Join Brett and Allie as they show how to send a secure love letter and a reply using KERI.
Follow along with the companion video of their story: KERI KLI Series: Sign and Verify.

7/24/24 Update: Uses latest development version of KERI v1.2.0-dev10. Added new Git repository https://github.com/kentbull/allie-brett and added both heartnet-cli-workflow.sh and heartnet-docker-workflow.sh scripts for each workflow, Command Line and Docker.

4/3/23 Update: once you know how to sign and verify then head on over to the newest tutorial showing you how to issue and verify credentials, the KERI Tutorial Series: Treasure Hunting in Abydos! Issuing and Verifying a Credential (ACDC).
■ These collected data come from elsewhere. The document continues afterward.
Predictions of a model fitted to DFT for known or invented materials

With an ML model of the study of adsorption in HSE06 (starting from r2SCAN's structures), we obtain for trigonal Ca₂Ga₆Fe₅Sn₄(0001) surface (P31m) an adsorption energy of CO by HSE06 of -1.07 eV.

With ML-r2SCAN+rVV10, we obtain for HfSe₂ monolayer contacted by TiN (100) a unrelaxed work of separation of 0.90 J/m².

With ML-DFT-r2SCAN, we obtain for tetragonal PdAg₃H (P4/mmm) a formation energy of -0.02 eV/atom.

With ML-r2SCAN+rVV10 with HSE06 band edges, we obtain for the Cu₃Au (111)–wolframite-structured ZnWO₄ (010) interface an electron barrier of 0.77 eV.

Calculations on the β-Al₀.₇₅In₀.₅Ga₀.₇₅O₃/β-AlIn₀.₅Ga₀.₅O₃ heterojunction, strained to β-Al₀.₅Ga₁.₅O₃ (010) with an ML model of a dielectric-dependent hybrid with spin–orbit coupling (remark: this method failed a lab check) yield an electron barrier from the first layer into the second of 0.08 eV.

Calculations on amorphous Ge-Se-Te-Sb (29 at.% Se, 20 at.% Te and 5 at.% Sb, balance Ge) with an ML model of a learned potential yield a density of 5.02 g/cm³.

Calculations on the Si₀.₅₉₃₇₅Ge₀.₄₀₆₂₅/Sn₀.₀₃₁₂₅Ge₀.₉₆₈₇₅ heterojunction, strained to Si₀.₇₅Ge₀.₂₅ (001) with ML-HSE06 with spin–orbit coupling (remark: this method failed a lab check) yield a hole barrier from the first layer into the second of -0.68 eV.

Calculations on a hexagonal Mg (0001)/tetragonal AgYTe₂ (001) Schottky contact with ML-r2SCAN+rVV10 with HSE06 band edges (remark: this method failed a lab check) yield an electron barrier of 0.37 eV.

Calculations on trigonal La₂YSe₃(0001) surface (P3̄m1) with ML-r2SCAN+rVV10 yield a work function of 3.73 eV.

Calculations on Pb(111) on Al-ended Ti3AlC2(0001) (312 MAX structure) with ML-r2SCAN+rVV10 (remark: this method failed a lab check) yield a work of separation of 1.28 J/m².

With an ML model of the study of adsorption in HSE06+D4 (starting from r2SCAN's structures), we obtain for tetragonal Ba₄LaO₄(100) surface (I4/m) an adsorption energy of H by HSE06+D4 of -0.81 eV.

With ML-DD-RSH-CAM, we obtain for the Yᵢ defect in CaFe2O4-type strontium yttrate (remark: further charges may be stable) a transition level above valence band (+1/0) of 5.96 eV.

With ML-r2SCAN+rVV10, we obtain for a body-centered cubic V (100)/tetragonal BiOBr (001) junction (remark: this method failed a lab check) a work of separation of 0.85 J/m².

Calculations on monoclinic KRbSrYbAs₂ (C2/m) with ML-GW (G0W0@HSE06) yield a predicted band gap of 1.16 eV.

With ML-DFT-r2SCAN, we obtain for monoclinic Ca₂ZnGa₃ (Cm) a predicted band gap of 0.00 eV.

Calculations on zinc vacancy diffusion in tetragonal zinc germanium diarsenide (I4̄2d) (ion charge: 2, path: the easiest) with ML-r2SCAN on a learned potential's paths yield a migration barrier of 1.57 eV.

Calculations on tetragonal Ce₅SbTe₄ (I4/m) with ML-r2SCAN+rVV10 yield a predicted band gap of 0.00 eV.

With ML-DFT-r2SCAN, we obtain for rhombohedral NiInV₃Se₈ (R3m) (remark: without LO-TO splitting) a highest zone-center phonon of 313 cm-1.

With ML-r2SCAN, quasi-harmonic to first order, we obtain for Cu13Ni3 (P4/mmm) a mean linear thermal expansion at 300 K by r2SCAN of 13.9 10⁻⁶/K.

Calculations on the Co (0001)–scheelite-structured HfGeO₄ (112) interface with ML-r2SCAN+rVV10 (remark: this method failed a lab check) yield a work of separation of 1.91 J/m².

With ML-r2SCAN with HSE06 band edges, we obtain for the V_O defect in monoclinic barium zinc tungstate (C2/m) (in the growth environment that most promotes this defect) (remark: further charges may be stable) a formation energy with Fermi level in mid gap of -0.35 eV.

With ML-DFT-r2SCAN, we obtain for orthorhombic Ge₂ON₂(110) surface (Pbcn) an ionization potential of 6.82 eV.

With ML-DFT-HSE06, we obtain for rhombohedral LiSbS₂(41̄3̄2) surface (R3̄) (from the bulk band edges) an ionization potential of 5.76 eV.

Calculations on the Cu_Hf + Hf_Cu antisite pair in hexagonal HfCuGa (P6₃/mmc) (charge: 0) with ML-DFT-r2SCAN yield an energy to exchange two nearby atoms of 2.36 eV.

Even if you have not such a need and you only have an interest in learning about KERI (Key Event Receipt Infrastructure) this post is also for you.

KERI KLI Series: Sign and Verify

Sign and Verify

“Sign and Verify with Heartnet” is the first of the KERI Tutorial Series focused on accomplishing tasks the KERI command line. This tutorial uses KERIpy, the Python reference implementation of the KERI protocol.

Our Task

The task for today is simple:

Establish trust between Allie and Brett’s communication lines
Sign a love letter from Allie to Brett
Verify the love letter signature
Sign a love reply from Brett to Allie
Verify the love reply signature

The diagram below shows what you will end up with, a local KERI network with two keystores, one each for Allie and Brett, and a pool of six witnesses, the demonstration witness pool provided by the Python implementation of KERI.

Outline

Set up your machine for a KERI deployment.
- Manual Setup from source
- Docker Setup with WebOfTrust image
Start Witness network
Create configuration and keystore directories
Initialize keystores
Create KERI identifiers by making an inception event
Connect the two KERI identifiers using OOBIs (direct service discovery)
Increase the trust level with MFA challenge phrases
Write and sign the love letter
Verify the love letter signature
Write and sign the love reply
Verify the love reply

Code repository

Start by cloning the Git repository located at https://github.com/kentbull/allie-brett. Once you have cloned this repository you can find all commands from this post in either of the following two files:

heartnet-cli-workflow.sh for the local KERI command line workflow with the kli tool installed locally on your machine.
heartnet-docker-workflow.sh for running the entire tutorial in a Docker container built from the Dockerfile in the source code repository.

General notes

The “$” dollar sign character indicates the type of shell being used, specifically a user shell rather than a root shell (signified by a pound sign “#”). You do not need to type the “$” character when it appears at the beginning of a shell command line.
I make frequent use of the shell continuation character “\” to provide readability to commands. This could be hard on the eyes of seasoned professionals though it is helpful for those new to KERI and those who appreciate separate arguments on separate lines.
You do not need to use this continuation character when you use the commands. You can omit it and type everything on one line.
Output of commands is typically included in code highlighting blocks directly after the command with a header of “Output:”.

Step 1: Machine Setup

You need to set up your machine to have KERI installed. You can either do this with Docker or with a local installation of Python.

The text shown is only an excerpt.